Each expression is composed of sub parts, which are often expressions in their own right, with a single concept value being the simplest type of expression. An "Expression Diagram" represents an expression value and is equivalent to a SNOMED CT expression. A "Concept Definition Diagram" is a series of statements defining a concept using one or more expressions to make these statements. An "Expression Relation Diagram" shows how the values of two expressions relate to one another.
It is also worth noting that the current SNOMED CT Compositional Grammar
1 only has sufficient features to represent the left most diagram type – Expressions as defined in section 3.1. However the ability to represent the definition of a concept in terms of an expression, or show the relationship between two expressions, is useful in diagramming even though it may never be useful or included in the SNOMED CT Compositional Grammar.
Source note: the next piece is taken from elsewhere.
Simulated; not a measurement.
{"series": "ZnO with n uncompensated anion vacancies, in a cell of 48 formula units, stress-free", "what_changes": "the number n", "about": "These values are gathered from the members' own records, and the series may have further members that aren't given here. A pair of members is compared in the methods that have both. The methods disagree on it if two put it in opposite orders, each by more than any stated margin, and it's otherwise too close to tell if one is within that margin. Signs are counted likewise. A percentage is null where the mean size is within the margin. Agreement between methods doesn't show that they're right.", "quantities": [{"quantity": "the rock salt phase's energy over the wurtzite phase's, in meV per formula unit", "methods_and_checks": ["DFT, from structures that the learned potential PET-MAD proposed. Each semilocal functional has its own relaxations, and any other method is a single point on those of r²SCAN+rVV10. Rock salt's cations are always quasi-random. The nearest checks against measurements follow, for r²SCAN+rVV10. The dopant's share past which rock salt is lower than wurtzite, against where it first appears in films: 33% off on 4 values (mark 25%). This missed our marks. It's 49% against 35 to 40% in AlScN, 37% against 58% in ZnMgO, and 19% against 30% in AlCrN."], "members": [{"member": "n = 0 (Zn48O48)", "r²SCAN+rVV10": 151.7, "r²SCAN": 205.9, "PBEsol": 224.2, "LDA": 216.7, "HSE06": 263.4, "RPA@r²SCAN": 161.8}, {"member": "n = 1 (Zn48O47)", "r²SCAN+rVV10": 165.1, "r²SCAN": 217.0, "PBEsol": 230.0, "LDA": 226.0, "HSE06": 270.5}, {"member": "n = 2 (Zn48O46)", "r²SCAN+rVV10": 182.2, "r²SCAN": 231.2, "PBEsol": 242.1, "LDA": 239.6, "HSE06": 279.6}, {"member": "n = 3 (Zn48O45)", "note": "Its own record lists a doubt.", "r²SCAN+rVV10": 191.7, "r²SCAN": 238.4, "PBEsol": 247.9, "LDA": 246.2, "HSE06": 280.5}], "agreement": {"margin": 2.0, "all methods": {"on_each_member's_sign": {"agree": 4, "disagree": 0}, "on_each_pair's_order": {"agree": 5, "disagree": 0, "too_close_to_tell": 1}}, "r²SCAN against r²SCAN+rVV10": {"on_each_member's_sign": {"agree": 4, "disagree": 0}, "on_each_pair's_order": {"agree": 6, "disagree": 0}, "mean_difference": 50.5, "mean_absolute_difference_as_percent_of_the_mean_size": 29.2, "mean_absolute_difference_in_changes_between_members_as_percent_of_their_mean_size": 18.5}, "PBEsol against r²SCAN+rVV10": {"on_each_member's_sign": {"agree": 4, "disagree": 0}, "on_each_pair's_order": {"agree": 6, "disagree": 0}, "mean_difference": 63.4, "mean_absolute_difference_as_percent_of_the_mean_size": 36.7, "mean_absolute_difference_in_changes_between_members_as_percent_of_their_mean_size": 39.3}, "LDA against r²SCAN+rVV10": {"on_each_member's_sign": {"agree": 4, "disagree": 0}, "on_each_pair's_order": {"agree": 6, "disagree": 0}, "mean_difference": 59.5, "mean_absolute_difference_as_percent_of_the_mean_size": 34.4, "mean_absolute_difference_in_changes_between_members_as_percent_of_their_mean_size": 25.5}, "HSE06 against r²SCAN+rVV10": {"on_each_member's_sign": {"agree": 4, "disagree": 0}, "on_each_pair's_order": {"agree": 5, "disagree": 0, "too_close_to_tell": 1}, "mean_difference": 101.0, "mean_absolute_difference_as_percent_of_the_mean_size": 58.4, "mean_absolute_difference_in_changes_between_members_as_percent_of_their_mean_size": 55.9}}}, {"quantity": "the wurtzite phase's gap, in eV", "methods_and_checks": ["DFT, from structures that the learned potential PET-MAD proposed. Each semilocal functional has its own relaxations, and any other method is a single point on those of r²SCAN+rVV10. The gap counts a defect's level. The nearest checks against measurements follow. The HSE06 gap, against AlScN, AlBN, AlYN and ZnMgO films: 12% off on 13 values (mark 10%); the changes are 39% off; 7 of 8 go the right way. This missed our marks."], "members": [{"member": "n = 0 (Zn48O48)", "r²SCAN+rVV10": 1.21, "r²SCAN": 1.26, "PBEsol": 0.72, "LDA": 0.81, "HSE06": 2.57, "G₀W₀@r²SCAN": 3.09}, {"member": "n = 1 (Zn48O47)", "r²SCAN+rVV10": 1.6, "r²SCAN": 1.6, "PBEsol": 1.21, "LDA": 1.31, "HSE06": 2.49}, {"member": "n = 2 (Zn48O46)", "r²SCAN+rVV10": 1.96, "r²SCAN": 1.94, "PBEsol": 1.56, "LDA": 1.63, "HSE06": 2.78}, {"member": "n = 3 (Zn48O45)", "r²SCAN+rVV10": 2.19, "r²SCAN": 2.18, "PBEsol": 1.79, "LDA": 1.91, "HSE06": 3.08}], "agreement": {"margin": 0.03, "all methods": {"on_each_member's_sign": {"agree": 4, "disagree": 0}, "on_each_pair's_order": {"agree": 5, "disagree": 1}}, "r²SCAN against r²SCAN+rVV10": {"on_each_member's_sign": {"agree": 4, "disagree": 0}, "on_each_pair's_order": {"agree": 6, "disagree": 0}, "mean_difference": 0.005, "mean_absolute_difference_as_percent_of_the_mean_size": 1.1, "mean_absolute_difference_in_changes_between_members_as_percent_of_their_mean_size": 6.7}, "PBEsol against r²SCAN+rVV10": {"on_each_member's_sign": {"agree": 4, "disagree": 0}, "on_each_pair's_order": {"agree": 6, "disagree": 0}, "mean_difference": -0.42, "mean_absolute_difference_as_percent_of_the_mean_size": 24.1, "mean_absolute_difference_in_changes_between_members_as_percent_of_their_mean_size": 9.1}, "LDA against r²SCAN+rVV10": {"on_each_member's_sign": {"agree": 4, "disagree": 0}, "on_each_pair's_order": {"agree": 6, "disagree": 0}, "mean_difference": -0.325, "mean_absolute_difference_as_percent_of_the_mean_size": 18.7, "mean_absolute_difference_in_changes_between_members_as_percent_of_their_mean_size": 12.1}, "HSE06 against r²SCAN+rVV10": {"on_each_member's_sign": {"agree": 4, "disagree": 0}, "on_each_pair's_order": {"agree": 5, "disagree": 1}, "mean_difference": 0.99, "mean_absolute_difference_as_percent_of_the_mean_size": 56.9, "mean_absolute_difference_in_changes_between_members_as_percent_of_their_mean_size": 49.1}}}, {"quantity": "the barrier to uniform reversal by the layered hexagonal structure, in meV per formula unit", "methods_and_checks": ["DFT, from structures that the learned potential PET-MAD proposed. Each semilocal functional has its own relaxations, and any other method is a single point on those of r²SCAN+rVV10. Barriers have no measured values. The nearest checks against measurements follow, for r²SCAN+rVV10. The steepest slope of a uniform reversal's energy against its polarisation, in stress-free cells, against alloy films' coercive fields: 4.0 times as large on 9 values (mark 50%). This missed our marks. In clamped AlScN it's 6 times. Films switch by nuclei and moving walls. That slope's relative changes, against those of coercive fields: the changes are 39% off; 12 of 14 go the right way. This met our marks."], "members": [{"member": "n = 0 (Zn48O48)", "r²SCAN+rVV10": 107.6, "r²SCAN": 118.8, "PBEsol": 121.7, "LDA": 124.4, "HSE06": 131.2, "RPA@r²SCAN": 106.7}, {"member": "n = 1 (Zn48O47)", "r²SCAN+rVV10": 110.8, "r²SCAN": 121.1, "PBEsol": 122.7, "LDA": 126.6, "HSE06": 131.9}, {"member": "n = 2 (Zn48O46)", "r²SCAN+rVV10": 120.7, "r²SCAN": 129.9, "PBEsol": 130.8, "LDA": 136.0, "HSE06": 137.9}, {"member": "n = 3 (Zn48O45)", "r²SCAN+rVV10": 124.5, "r²SCAN": 132.9, "PBEsol": 133.1, "LDA": 139.2, "HSE06": 138.9}], "agreement": {"margin": 2.0, "all methods": {"on_each_member's_sign": {"agree": 4, "disagree": 0}, "on_each_pair's_order": {"agree": 4, "disagree": 0, "too_close_to_tell": 2}}, "r²SCAN against r²SCAN+rVV10": {"on_each_member's_sign": {"agree": 4, "disagree": 0}, "on_each_pair's_order": {"agree": 6, "disagree": 0}, "mean_difference": 9.78, "mean_absolute_difference_as_percent_of_the_mean_size": 8.4, "mean_absolute_difference_in_changes_between_members_as_percent_of_their_mean_size": 15.7}, "PBEsol against r²SCAN+rVV10": {"on_each_member's_sign": {"agree": 4, "disagree": 0}, "on_each_pair's_order": {"agree": 5, "disagree": 0, "too_close_to_tell": 1}, "mean_difference": 11.2, "mean_absolute_difference_as_percent_of_the_mean_size": 9.6, "mean_absolute_difference_in_changes_between_members_as_percent_of_their_mean_size": 30.2}, "LDA against r²SCAN+rVV10": {"on_each_member's_sign": {"agree": 4, "disagree": 0}, "on_each_pair's_order": {"agree": 6, "disagree": 0}, "mean_difference": 15.6, "mean_absolute_difference_as_percent_of_the_mean_size": 13.5, "mean_absolute_difference_in_changes_between_members_as_percent_of_their_mean_size": 11.2}, "HSE06 against r²SCAN+rVV10": {"on_each_member's_sign": {"agree": 4, "disagree": 0}, "on_each_pair's_order": {"agree": 4, "disagree": 0, "too_close_to_tell": 2}, "mean_difference": 19.1, "mean_absolute_difference_as_percent_of_the_mean_size": 16.5, "mean_absolute_difference_in_changes_between_members_as_percent_of_their_mean_size": 52.0}}}, {"quantity": "the barrier on the lowest free path found, in meV per formula unit", "methods_and_checks": ["DFT, from structures that the learned potential PET-MAD proposed. Each semilocal functional has its own relaxations, and any other method is a single point on those of r²SCAN+rVV10. On a free path the rows of atoms needn't reverse in step, so its barrier depends on the cell's size. Barriers have no measured values. The nearest checks against measurements follow, for r²SCAN+rVV10. The steepest slope of a uniform reversal's energy against its polarisation, in stress-free cells, against alloy films' coercive fields: 4.0 times as large on 9 values (mark 50%). This missed our marks. In clamped AlScN it's 6 times. Films switch by nuclei and moving walls. That slope's relative changes, against those of coercive fields: the changes are 39% off; 12 of 14 go the right way. This met our marks."], "members": [{"member": "n = 0 (Zn48O48)", "r²SCAN+rVV10": 66.9, "r²SCAN": 61.9, "PBEsol": 59.8, "LDA": 67.2, "HSE06": 55.7}, {"member": "n = 1 (Zn48O47)", "r²SCAN+rVV10": 63.9, "r²SCAN": 58.9, "PBEsol": 57.0, "LDA": 64.1, "HSE06": 52.8}, {"member": "n = 2 (Zn48O46)", "r²SCAN+rVV10": 62.2, "r²SCAN": 57.7, "PBEsol": 56.2, "LDA": 62.8, "HSE06": 52.5}, {"member": "n = 3 (Zn48O45)", "r²SCAN+rVV10": 62.1, "r²SCAN": 57.4, "PBEsol": 55.9, "LDA": 62.6, "HSE06": 51.6}], "agreement": {"margin": 2.0, "all methods": {"on_each_member's_sign": {"agree": 4, "disagree": 0}, "on_each_pair's_order": {"agree": 3, "disagree": 0, "too_close_to_tell": 3}}, "r²SCAN against r²SCAN+rVV10": {"on_each_member's_sign": {"agree": 4, "disagree": 0}, "on_each_pair's_order": {"agree": 3, "disagree": 0, "too_close_to_tell": 3}, "mean_difference": -4.8, "mean_absolute_difference_as_percent_of_the_mean_size": 7.5, "mean_absolute_difference_in_changes_between_members_as_percent_of_their_mean_size": 11.2}, "PBEsol against r²SCAN+rVV10": {"on_each_member's_sign": {"agree": 4, "disagree": 0}, "on_each_pair's_order": {"agree": 3, "disagree": 0, "too_close_to_tell": 3}, "mean_difference": -6.55, "mean_absolute_difference_as_percent_of_the_mean_size": 10.3, "mean_absolute_difference_in_changes_between_members_as_percent_of_their_mean_size": 24.8}, "LDA against r²SCAN+rVV10": {"on_each_member's_sign": {"agree": 4, "disagree": 0}, "on_each_pair's_order": {"agree": 3, "disagree": 0, "too_close_to_tell": 3}, "mean_difference": 0.4, "mean_absolute_difference_as_percent_of_the_mean_size": 0.6, "mean_absolute_difference_in_changes_between_members_as_percent_of_their_mean_size": 8.7}, "HSE06 against r²SCAN+rVV10": {"on_each_member's_sign": {"agree": 4, "disagree": 0}, "on_each_pair's_order": {"agree": 3, "disagree": 0, "too_close_to_tell": 3}, "mean_difference": -10.6, "mean_absolute_difference_as_percent_of_the_mean_size": 16.7, "mean_absolute_difference_in_changes_between_members_as_percent_of_their_mean_size": 31.7}}}, {"quantity": "the polarisation that reverses by the layered hexagonal structure, in μC/cm²", "methods_and_checks": ["DFT, from structures that the learned potential PET-MAD proposed. Each semilocal functional has its own relaxations, and any other method is a single point on those of r²SCAN+rVV10. The nearest checks against measurements follow, for r²SCAN+rVV10. The polarisation, against the remanent one of AlScN, AlBN, AlYN, AlGdN, GaScN and ZnMgO films: 7% off on 15 values (mark 10%); the changes are 37% off; 6 of 6 go the right way. This met our marks."], "members": [{"member": "n = 0 (Zn48O48)", "r²SCAN+rVV10": 85.4, "r²SCAN": 84.9, "PBEsol": 85.6, "LDA": 88.3}, {"member": "n = 1 (Zn48O47)", "r²SCAN+rVV10": 86.1, "r²SCAN": 85.5, "PBEsol": 86.3, "LDA": 88.9}, {"member": "n = 2 (Zn48O46)", "r²SCAN+rVV10": 86.1, "r²SCAN": 85.6, "PBEsol": 86.4, "LDA": 89.0}, {"member": "n = 3 (Zn48O45)", "r²SCAN+rVV10": 86.9, "r²SCAN": 86.3, "PBEsol": 87.1, "LDA": 89.8}], "agreement": {"margin": 0.3, "all methods": {"on_each_member's_sign": {"agree": 4, "disagree": 0}, "on_each_pair's_order": {"agree": 5, "disagree": 0, "too_close_to_tell": 1}}, "r²SCAN against r²SCAN+rVV10": {"on_each_member's_sign": {"agree": 4, "disagree": 0}, "on_each_pair's_order": {"agree": 5, "disagree": 0, "too_close_to_tell": 1}, "mean_difference": -0.55, "mean_absolute_difference_as_percent_of_the_mean_size": 0.6, "mean_absolute_difference_in_changes_between_members_as_percent_of_their_mean_size": 8.9}, "PBEsol against r²SCAN+rVV10": {"on_each_member's_sign": {"agree": 4, "disagree": 0}, "on_each_pair's_order": {"agree": 5, "disagree": 0, "too_close_to_tell": 1}, "mean_difference": 0.225, "mean_absolute_difference_as_percent_of_the_mean_size": 0.3, "mean_absolute_difference_in_changes_between_members_as_percent_of_their_mean_size": 6.7}, "LDA against r²SCAN+rVV10": {"on_each_member's_sign": {"agree": 4, "disagree": 0}, "on_each_pair's_order": {"agree": 5, "disagree": 0, "too_close_to_tell": 1}, "mean_difference": 2.88, "mean_absolute_difference_as_percent_of_the_mean_size": 3.3, "mean_absolute_difference_in_changes_between_members_as_percent_of_their_mean_size": 6.7}}}]}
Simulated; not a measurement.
{"formula": "BaMg3Sn3", "space_group": "P2_1/m", "property": "orbital make-up of the electronic states", "method": {"name": "r²SCAN, with Löwdin's projections of the states", "program": "our DFT code", "known_error": "In our tests on 61 crystals, our DFT code and VASP agreed within 0.05 eV on a centre and 1 point on a share nine times in ten, but another choice of orbitals often changes a share by 10 to 60% of itself, and typically moves a centre by 0.1 eV, or by 0.3 for an early metal's d and 0.7 for a metal's p."}, "notes": ["Our DFT code projects the states on free atoms' orbitals, made orthogonal by Löwdin's method, and our own script averages over energy, so counts and shares are approximate.", "A shell's centre is the mean energy of the middle 80% of its filled states, over all its element's atoms, and its marks are the means around their 10% and 90% points. Its count includes its share of the bonds, so a formally empty shell has one too.", "Energies are from the Fermi level, and states are counted down to −17 eV. A shell may have gaps between its marks, so its centre is a mean and needn't be a level. Weight in a distant band can pull a mark far out, and the centre too.", "Densities of states are of both spins, and are converged to about 5%, except beside narrow peaks and in dips. Those at the Fermi level are averaged over about 0.1 eV, so beside a steep edge they take in its tail.", "The rest of the states lies in shells that aren't named, such as most elements' outer s, or in no orbital, as between the atoms. Most metals' empty p shells aren't projected on, so their neighbours' counts and shares take in part of that weight.", "The empty d shell of Ba is projected on for the shares, and not for the counts.", "The d shell of Ba is wide enough to take in part of the neighbours' states, so its weight at the Fermi level can be too high.", "These states are calculated without spin–orbit coupling, which would split Ba 5p and Sn 5p.", "The remaining notes are on the crystal's structure and ground state.", "r²SCAN puts grey tin, the reference for Sn, about 0.1 eV per atom too far below white tin, the metal (against the real difference in Mehl et al., arXiv:2010.07168). So a metal's formation energy can be about 0.1 eV too high for each Sn atom, as our fit to measured intermetallics also finds, with a wide scatter. That changes its energy above the hull only where elemental Sn is a competing phase."], "values": {"filled_shells": {"Ba 5p": {"electrons_per_atom": 6.0, "centre_eV": -13.94, "lower_mark_eV": -14.0, "upper_mark_eV": -13.9}, "Sn 5s": {"electrons_per_atom": 1.7, "centre_eV": -7.1, "lower_mark_eV": -8.9, "upper_mark_eV": -3.3}, "Sn 5p": {"electrons_per_atom": 3.8, "centre_eV": -2.02, "lower_mark_eV": -4.8, "upper_mark_eV": -0.5}}, "states_at_the_fermi_level_per_eV_per_atom": 0.19, "mean_states_per_eV_per_atom_in_ranges_from_the_fermi_level": {"−1.5 to 0 eV": 0.55, "−0.3 to 0 eV": 0.27, "0 to 0.3 eV": 0.22, "0 to 1.5 eV": 0.29}, "shares_at_the_fermi_level_percent": {"Sn 5p": 69, "Ba 5d": 13, "Sn 5s": 6, "the rest": 12}, "states_at_the_fermi_level_per_eV_per_atom_of_its_element": {"Ba 5d": 0.17, "Sn 5s": 0.026, "Sn 5p": 0.3}}, "structure": {"cell": {"a": 7.891, "b": 4.983, "c": 10.654, "beta": 94.5}, "sites": [["Ba", "2e", 0.0688, 0.25, 0.2011], ["Mg", "2e", 0.2235, 0.25, 0.6383], ["Mg", "2e", 0.5246, 0.25, 0.4066], ["Mg", "2e", 0.6228, 0.25, 0.9918], ["Sn", "2e", 0.2509, 0.25, 0.9045], ["Sn", "2e", 0.5907, 0.25, 0.7107], ["Sn", "2e", 0.8805, 0.25, 0.5237]], "relaxed_in": "r²SCAN", "starting_structure": "a calculated one from the Alexandria database"}, "ground_state": {"method": "r²SCAN", "program": "our DFT code", "energy_above_hull_meV_per_atom": 103, "magnetic_order": "none"}, "notes_on_the_results": {"notes": ["Within 1.5 eV of the Fermi level the density of states, per eV and atom and averaged over about 0.1 eV, is highest (0.72) at −1.35 eV. Within 1.5 eV of the Fermi level it is lowest (0.17) at +0.05 eV."]}, "run_times": {"this_property": ["Our DFT code, r²SCAN single point with density of states, 2 runs (14 atoms, 140 k-points, 819-point k-mesh for the density of states): 59 to 81 s each on 16 vCPUs (AMD EPYC).", "Of these, the runs added for the analysis of the shells (methods run: r²SCAN) used 22 vCPU-minutes.", "Of these, the runs added for the analysis of the Fermi level (methods run: r²SCAN) used 16 vCPU-minutes.", "A calculation may also rest on runs that weren't added for it."]}}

For this reason the diagramming guideline has been permitted to extend beyond the notation in the SNOMED CT Compositional Grammar for these two use cases. Aside from these cases the diagramming guideline will remain synchronized with the capabilities of the SNOMED CT Compositional Grammar.
Generally diagrams may be in one of the normal forms (short, long or distribution), or in stated form (for definitions) or close-to-user form (for expressions). To clearly indicate that a diagram represents a particular form it should labelled as such. Future versions of the Diagramming Guideline may include specific additional notation to indicate a diagram's form.
Finally a fourth use case not formally covered in this document is interactive browsing diagrams rendered by software for navigating SNOMED CT content. While not currently formally covered in this document, Appendix C - Interactive browsing diagrams does explore this use case and options for future inclusion.